Root number bias for newforms
Kimball Martin
TL;DR
This work derives an explicit, largely class-number–driven formula for the trace of the Fricke involution on the new subspace $S_k^{\mathrm{new}}(N)$ of modular forms, yielding precise statements about the root-number bias among newforms of weight $k$ and level $N$. By combining Yamauchi–Skoruppa–Zagier trace formulas with elementary class-number relations and Möbius inversion, the author shows that the bias toward root number $+1$ persists for all weights when $N$ is not the square of a squarefree number (and in many small-weight cases), while for cubefree square levels the bias can flip for large $k$ and is controlled by the class-number data $h'(-D)$. The paper further refines these results into detailed, case-by-case formulas for $\operatorname{tr}W_N^{\mathrm{new}}$ and discusses how excluding twists from smaller levels (i.e., focusing on minimal newforms) can alter or neutralize the bias, highlighting rich interactions between local representations, twists, and global root-number statistics.
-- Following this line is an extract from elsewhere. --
Output of a DFT surrogate for possibly hypothetical materials (not calculations):

* SbTiMn (space group P4/nmm, no. 129): ML-r²SCAN Poisson ratio 0.268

Overall, the results give a complete, explicit understanding of root-number distributions in broad settings and connect root-number phenomena to classical arithmetic invariants and twist phenomena in the theory of modular forms.
Abstract
Previously we observed that newforms obey a strict bias towards root number $+1$ in squarefree levels: at least half of the newforms in $S_k(Γ_0(N))$ with root number $+1$ for $N$ squarefree, and it is strictly more than half outside of a few special cases. Subsequently, other authors treated levels which are cubes of squarefree numbers. Here we treat arbitrary levels, and find that if the level is not the square of a squarefree number, this strict bias still holds for any weight. In fact the number of such exceptional levels is finite for fixed weight, and 0 if $k < 12$. We also investigate some variants of this question to better understand the exceptional levels.